If Pinewood Studios are looking for their next feelgood Christmas movie, then this was it: a veritable sporting drama suitable for all ages!
- Two seasoned exponents of the noble art of Masters Hockey lock horns on a sunny winter's afternoon. No quarter given, no half-measures, just full-on commitment flowing from end to end.
- Act 1: Guildford earn a narrow lead.
- Act 2: Windsor threaten a comeback with 42 consecutive penalty corners, but Guildford counter-attack out of nowhere and score a second. The icing on the cake is a third that seals the game five minutes from the end.
- Act 3: Good-natured banter (and excellent pizza) with the oppo afterwards in the local pub ensures a happy ending. Sporting days don't get much better.
The Theme Tune:
- "The Winner Takes it All" (Abba) ... because the Gondoliers played like they were "Bjorn Again"...
- Tony Gartland - a personal journey of discovery ending in a revelation: he's a forward! A truly Gladiatoral Gondolier: tirelessly competitive, surprisingly quick, sticks his oar in...and scorer of the second goal that deflated the Windsor "We Think Could Make A ComeBack" balloon. To be played by Russell Crowe.
- Nigel Sturgess - watching La Sturgess in full flow is a film-maker's dream. The flowing locks, the long reach and the one-handed stickwork bamboozling the Windsor defence. Yet again, "he opens his legs and shows his class" (apologies to Coleman). To be played by the love-child of Barbie and War Horse.
- Nick Winn - just has the knack of turning up in the right place at the right time (and cracked a bullet into the D for Keith to score the first). To be played by the time-travelling Dr Who.
- Steve Windsor-Lewis - ran around a lot, and scored a screamer (actually it was a tap-in after Nigel and Tony had taken the entire Windsor defence away from goal). Deadringer for Chris Hemsworth.
- Chris Basey - serene distribution, combined with an omnipresent ability to always get back and cover: just wonderfu. To be played by The Messiah.
- Keith Hermann - busy busy busy making a complete nuisance of himself in defence, and then appearing upfront to score the crucial first goal. Can sting, but sweet as honey, so to be played by Mohammed Ali.
- Miles Barnard - if he had marked his opponent any more closely, Elon Musk would have offered a submarine to find him. To be played by Aston Martin.
- Tim the Savage - aerial god, defensive rock, film star good looks...enough said. To be played by Tom Cruise (obviously).

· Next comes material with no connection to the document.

Calculations on a surface Zn atom (bonded to 3 O, and to O of the adsorbate; 1.3 Å below the adsorbate-free surface's top heavy atom) beside intact adsorbed MeOH on hydroxylated wurtzite ZnO(0001), with 5.6 bridging OH per nm² (coverage 0.92 per nm²) with r2SCAN+rVV10 (remark: the slab has an unscreened polarization field; a bond of the surface opens) yield a distance from Zn to its nearest bonded O neighbour of 1.96 Å, a longest Zn–O bond of 1.98 Å and a d(Zn–O_ads) of 2.04 Å.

- Lord Chris Gould - an unbelievable instinctive save off the line in the gathering gloom of a rainy twilight. But wait, there's more... not one, but two goal assists! Chris sprinting down the right, stretching their defence before crossing for others to add the finishing touch. To be played by Zeus.
- Nick Mowat - a great game, blighted only by his (utterly deserved) green card for a Mafia Hit when wantonly tripping an opponent in full flight. To be played by Marlon Brando.
- Craig Eales - logging like a pro in the first half, and extending his amoebic pseudopodium of a left foot in the second to keep out all 126 of their penalty corners. To be played by a Brick Wall as nothing can get past him.